▶ **WHAT YOU SHOULD DO**
Every line of the listing should be transcribed exactly, with nothing left out.

▶ **DATASET SECTION**
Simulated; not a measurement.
{"formula": "C7H9AuCl2N", "space_group": "C2/m", "property": "band gap", "method": {"name": "HSE06, without phonons or spin–orbit coupling, but for the values that name the coupling", "program": "dft", "known_error": ""}, "notes": ["The change that spin–orbit coupling makes to the gap is from HSE06 made self-consistent with it.", "Coordinates of k are in the reciprocal axes of the conventional cell."], "values": {"band_gap_eV": 2.35, "gap_type": "indirect", "valence_top_at": "zone-boundary point k = (1, 0, −0.5)", "conduction_bottom_at": "zone-boundary point k = (0.5, 0.5, 0)", "least_direct_gap_eV": 2.41, "least_direct_gap_at": "Γ", "band_gap_with_spin_orbit_eV": 2.28, "least_direct_gap_with_spin_orbit_eV": 2.34}, "structure": {"cell": {"a": 17.562, "b": 6.556, "c": 8.025, "beta": 109.47}, "sites": [["N", "4i", 0.1191, 0, 0.1623], ["H", "4i", 0.0136, 0, 0.3223], ["H", "4i", 0.0945, 0, 0.8279], ["H", "4i", 0.2305, 0, 0.5921], ["H", "4i", 0.3059, 0, 0.1363], ["H", "4i", 0.3425, 0, 0.4667], ["H", "8j", 0.0785, 0.1352, 0.5047], ["H", "8j", 0.1852, 0.1346, 0.8549], ["Au", "2a", 0, 0, 0], ["Au", "2b", 0, 0.5, 0], ["C", "4i", 0.0733, 0, 0.4218], ["C", "4i", 0.138, 0, 0.3405], ["C", "4i", 0.1593, 0, 0.8961], ["C", "4i", 0.1792, 0, 0.0915], ["C", "4i", 0.2179, 0, 0.4507], ["C", "4i", 0.2598, 0, 0.1986], ["C", "4i", 0.2799, 0, 0.3805], ["Cl", "4i", 0.362, 0, 0.8648], ["Cl", "4i", 0.4826, 0, 0.2731]], "relaxed_in": "r²SCAN+rVV10", "starting_structure": "a measured one from the Crystallography Open Database"}, "ground_state": {"method": "r²SCAN+rVV10", "program": "dft", "energy_above_hull_meV_per_atom": 175, "band_gap_eV": 1.45, "band_gap_with_spin_orbit_eV": 1.36, "magnetic_order": "none"}, "notes_on_the_results": {"notes": ["The remaining notes are on the crystal's structure and ground state.", "Its volume ends 8% smaller than in the measured structure from which it began. The calculation leaves out thermal and zero-point expansion."]}, "run_times": {"this_property": ["HSE06 single point with band energies (40 atoms, 48 k-points, bands at 4 k-points): 19 s on 32 vCPUs (AMD EPYC).", "HSE06 single point with band energies (40 atoms, 9 k-points, bands at 2 k-points): 30 s on 16 vCPUs (Intel Xeon).", "HSE06+SOC single point with band energies (40 atoms, 9 k-points, bands at 2 k-points): 68 s on 32 vCPUs (Intel Xeon).", "Together these used 54 vCPU-minutes."]}}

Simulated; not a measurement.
{"formula": "C10H16MgO14", "space_group": "P2/m", "property": "refractive index and optical absorption", "method": {"name": "r²SCAN+rVV10 by independent particles, moved to HSE06's gap, without excitons, local fields, phonons or spin–orbit coupling", "program": "dft", "known_error": "In our tests on three crystals of molecules or rare-gas atoms the refractive index was 6 to 9% too high, partly because their relaxed cells are denser than the measured ones."}, "notes": ["Local fields, which are strong in a molecule or a molecular ion, would lower the index most along its bonds, and can halve the birefringence, though they hardly changed a carbonate's.", "The onsets rest on HSE06's gap, which is too narrow in such crystals, and leave out excitons, which lower a real edge and so take back much of that error, or reverse it. In our two tests, that gap lay 0.3 and 0.4 eV above the measured edge of absorption.", "Coordinates of k are in the reciprocal axes of the conventional cell.", "The remaining notes are on the crystal's structure and ground state.", "In a crystal of molecules, the gap in r²SCAN+rVV10 was typically 35 to 45% narrower than by G₀W₀ in our tests."], "structure": {"cell": {"a": 6.197, "b": 9.935, "c": 6.403, "beta": 114.4}, "sites": [["Mg", "1a", 0, 0, 0], ["H", "2j", 0.5, 0.2552, 0], ["H", "2n", 0.1896, 0.5, 0.3775], ["H", "4o", 0.0696, 0.267, 0.1341], ["H", "4o", 0.2876, 0.078, 0.418], ["H", "4o", 0.2839, 0.0784, 0.7927], ["C", "2j", 0.5, 0.3638, 0], ["C", "4o", 0.2945, 0.3334, 0.5868], ["C", "4o", 0.3927, 0.4288, 0.7892], ["O", "2i", 0, 0.2089, 0], ["O", "2m", 0.2389, 0, 0.856], ["O", "2m", 0.2699, 0, 0.3196], ["O", "4o", 0.1922, 0.381, 0.3812], ["O", "4o", 0.3172, 0.211, 0.6208]], "relaxed_in": "r²SCAN+rVV10", "starting_structure": "a measured one from the Crystallography Open Database"}, "values": {"refractive_index_at_long_wavelengths": 1.67, "electronic_permittivity": 2.78, "refractive_index_at_589_nm": 1.7, "refractive_index_at_589_nm_by_polarisation": {"at 4° from a": 1.45, "nearly perpendicular to the ab plane": 1.81, "along b": 1.82}, "birefringence_at_long_wavelengths": 0.337, "birefringence_at_589_nm": 0.374, "abbe_number": 24, "onset_of_direct_absorption_at_1_per_μm_eV": 4.36, "onset_above_band_gap_eV": 0.32, "onset_of_direct_absorption_at_10_per_μm_eV": 4.44, "direct_absorption_at_589_nm_per_μm": 0, "efficiency_of_an_ideal_solar_cell_0.5_μm_thick_by_direct_absorption_percent": 0.0}, "ground_state": {"method": "r²SCAN+rVV10", "program": "dft", "energy_above_hull_meV_per_atom": 81, "magnetic_order": "none"}, "notes_on_the_results": {"notes": ["Every transition is moved up by 1.08 eV, which makes the least direct gap 4.11 eV, as in HSE06. The band gap in HSE06 is 4.04 eV, and without phonons nothing is absorbed between the two.", "The transition across r²SCAN+rVV10's least direct gap, at a point near k = (0.28, 0.5, 0.36), is forbidden or nearly so: its Kane energy 2|p|²/m is under 0.01 eV. The first transition at that point whose mean Kane energy is 1 eV or more lies 0.72 eV higher.", "Some polarisation reaches 1 per μm at 4.30 eV, and at 5.19 eV all of them do, a spread of 0.89 eV. The first polarisation lies nearly perpendicular to the ab plane and the last at 11° from a, 72° apart.", "Up to 11 eV, the mean ε₂, smoothed by 0.1 eV, has peaks of 3.3 at 4.8 eV, 2.7 at 5.9 eV, 0.71 at 6.8 eV and 2.4 at 8.4 eV."]}, "run_times": {"this_property": ["HSE06 single point with band energies (41 atoms, 32 k-points, bands at 2 k-points): 27 s on 16 vCPUs (AMD EPYC).", "r²SCAN+rVV10 single point with independent-particle optics (41 atoms, 48 k-points, 24-point k-mesh for the optics, 168 bands, k·p interpolation between the k-points): 29 s on 16 vCPUs (AMD EPYC).", "r²SCAN+rVV10 single point with independent-particle optics (41 atoms, 48 k-points, 1 k-point for the optics, 56 empty bands): 17 s on 16 vCPUs (AMD EPYC).", "Together these used 19 vCPU-minutes."]}}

▶ **SOLUTION TO THIS PROBLEM**
Simulated; not a measurement.
{"formula": "C7H9AuCl2N", "space_group": "C2/m", "property": "band gap", "method": {"name": "HSE06, without phonons or spin–orbit coupling, but for the values that name the coupling", "program": "dft", "known_error": ""}, "notes": ["The change that spin–orbit coupling makes to the gap is from HSE06 made self-consistent with it.", "Coordinates of k are in the reciprocal axes of the conventional cell."], "values": {"band_gap_eV": 2.35, "gap_type": "indirect", "valence_top_at": "zone-boundary point k = (1, 0, −0.5)", "conduction_bottom_at": "zone-boundary point k = (0.5, 0.5, 0)", "least_direct_gap_eV": 2.41, "least_direct_gap_at": "Γ", "band_gap_with_spin_orbit_eV": 2.28, "least_direct_gap_with_spin_orbit_eV": 2.34}, "structure": {"cell": {"a": 17.562, "b": 6.556, "c": 8.025, "beta": 109.47}, "sites": [["N", "4i", 0.1191, 0, 0.1623], ["H", "4i", 0.0136, 0, 0.3223], ["H", "4i", 0.0945, 0, 0.8279], ["H", "4i", 0.2305, 0, 0.5921], ["H", "4i", 0.3059, 0, 0.1363], ["H", "4i", 0.3425, 0, 0.4667], ["H", "8j", 0.0785, 0.1352, 0.5047], ["H", "8j", 0.1852, 0.1346, 0.8549], ["Au", "2a", 0, 0, 0], ["Au", "2b", 0, 0.5, 0], ["C", "4i", 0.0733, 0, 0.4218], ["C", "4i", 0.138, 0, 0.3405], ["C", "4i", 0.1593, 0, 0.8961], ["C", "4i", 0.1792, 0, 0.0915], ["C", "4i", 0.2179, 0, 0.4507], ["C", "4i", 0.2598, 0, 0.1986], ["C", "4i", 0.2799, 0, 0.3805], ["Cl", "4i", 0.362, 0, 0.8648], ["Cl", "4i", 0.4826, 0, 0.2731]], "relaxed_in": "r²SCAN+rVV10", "starting_structure": "a measured one from the Crystallography Open Database"}, "ground_state": {"method": "r²SCAN+rVV10", "program": "dft", "energy_above_hull_meV_per_atom": 175, "band_gap_eV": 1.45, "band_gap_with_spin_orbit_eV": 1.36, "magnetic_order": "none"}, "notes_on_the_results": {"notes": ["The remaining notes are on the crystal's structure and ground state.", "Its volume ends 8% smaller than in the measured structure from which it began. The calculation leaves out thermal and zero-point expansion."]}, "run_times": {"this_property": ["HSE06 single point with band energies (40 atoms, 48 k-points, bands at 4 k-points): 19 s on 32 vCPUs (AMD EPYC).", "HSE06 single point with band energies (40 atoms, 9 k-points, bands at 2 k-points): 30 s on 16 vCPUs (Intel Xeon).", "HSE06+SOC single point with band energies (40 atoms, 9 k-points, bands at 2 k-points): 68 s on 32 vCPUs (Intel Xeon).", "Together these used 54 vCPU-minutes."]}}

Simulated; not a measurement.
{"formula": "C10H16MgO14", "space_group": "P2/m", "property": "refractive index and optical absorption", "method": {"name": "r²SCAN+rVV10 by independent particles, moved to HSE06's gap, without excitons, local fields, phonons or spin–orbit coupling", "program": "dft", "known_error": "In our tests on three crystals of molecules or rare-gas atoms the refractive index was 6 to 9% too high, partly because their relaxed cells are denser than the measured ones."}, "notes": ["Local fields, which are strong in a molecule or a molecular ion, would lower the index most along its bonds, and can halve the birefringence, though they hardly changed a carbonate's.", "The onsets rest on HSE06's gap, which is too narrow in such crystals, and leave out excitons, which lower a real edge and so take back much of that error, or reverse it. In our two tests, that gap lay 0.3 and 0.4 eV above the measured edge of absorption.", "Coordinates of k are in the reciprocal axes of the conventional cell.", "The remaining notes are on the crystal's structure and ground state.", "In a crystal of molecules, the gap in r²SCAN+rVV10 was typically 35 to 45% narrower than by G₀W₀ in our tests."], "structure": {"cell": {"a": 6.197, "b": 9.935, "c": 6.403, "beta": 114.4}, "sites": [["Mg", "1a", 0, 0, 0], ["H", "2j", 0.5, 0.2552, 0], ["H", "2n", 0.1896, 0.5, 0.3775], ["H", "4o", 0.0696, 0.267, 0.1341], ["H", "4o", 0.2876, 0.078, 0.418], ["H", "4o", 0.2839, 0.0784, 0.7927], ["C", "2j", 0.5, 0.3638, 0], ["C", "4o", 0.2945, 0.3334, 0.5868], ["C", "4o", 0.3927, 0.4288, 0.7892], ["O", "2i", 0, 0.2089, 0], ["O", "2m", 0.2389, 0, 0.856], ["O", "2m", 0.2699, 0, 0.3196], ["O", "4o", 0.1922, 0.381, 0.3812], ["O", "4o", 0.3172, 0.211, 0.6208]], "relaxed_in": "r²SCAN+rVV10", "starting_structure": "a measured one from the Crystallography Open Database"}, "values": {"refractive_index_at_long_wavelengths": 1.67, "electronic_permittivity": 2.78, "refractive_index_at_589_nm": 1.7, "refractive_index_at_589_nm_by_polarisation": {"at 4° from a": 1.45, "nearly perpendicular to the ab plane": 1.81, "along b": 1.82}, "birefringence_at_long_wavelengths": 0.337, "birefringence_at_589_nm": 0.374, "abbe_number": 24, "onset_of_direct_absorption_at_1_per_μm_eV": 4.36, "onset_above_band_gap_eV": 0.32, "onset_of_direct_absorption_at_10_per_μm_eV": 4.44, "direct_absorption_at_589_nm_per_μm": 0, "efficiency_of_an_ideal_solar_cell_0.5_μm_thick_by_direct_absorption_percent": 0.0}, "ground_state": {"method": "r²SCAN+rVV10", "program": "dft", "energy_above_hull_meV_per_atom": 81, "magnetic_order": "none"}, "notes_on_the_results": {"notes": ["Every transition is moved up by 1.08 eV, which makes the least direct gap 4.11 eV, as in HSE06. The band gap in HSE06 is 4.04 eV, and without phonons nothing is absorbed between the two.", "The transition across r²SCAN+rVV10's least direct gap, at a point near k = (0.28, 0.5, 0.36), is forbidden or nearly so: its Kane energy 2|p|²/m is under 0.01 eV. The first transition at that point whose mean Kane energy is 1 eV or more lies 0.72 eV higher.", "Some polarisation reaches 1 per μm at 4.30 eV, and at 5.19 eV all of them do, a spread of 0.89 eV. The first polarisation lies nearly perpendicular to the ab plane and the last at 11° from a, 72° apart.", "Up to 11 eV, the mean ε₂, smoothed by 0.1 eV, has peaks of 3.3 at 4.8 eV, 2.7 at 5.9 eV, 0.71 at 6.8 eV and 2.4 at 8.4 eV."]}, "run_times": {"this_property": ["HSE06 single point with band energies (41 atoms, 32 k-points, bands at 2 k-points): 27 s on 16 vCPUs (AMD EPYC).", "r²SCAN+rVV10 single point with independent-particle optics (41 atoms, 48 k-points, 24-point k-mesh for the optics, 168 bands, k·p interpolation between the k-points): 29 s on 16 vCPUs (AMD EPYC).", "r²SCAN+rVV10 single point with independent-particle optics (41 atoms, 48 k-points, 1 k-point for the optics, 56 empty bands): 17 s on 16 vCPUs (AMD EPYC).", "Together these used 19 vCPU-minutes."]}}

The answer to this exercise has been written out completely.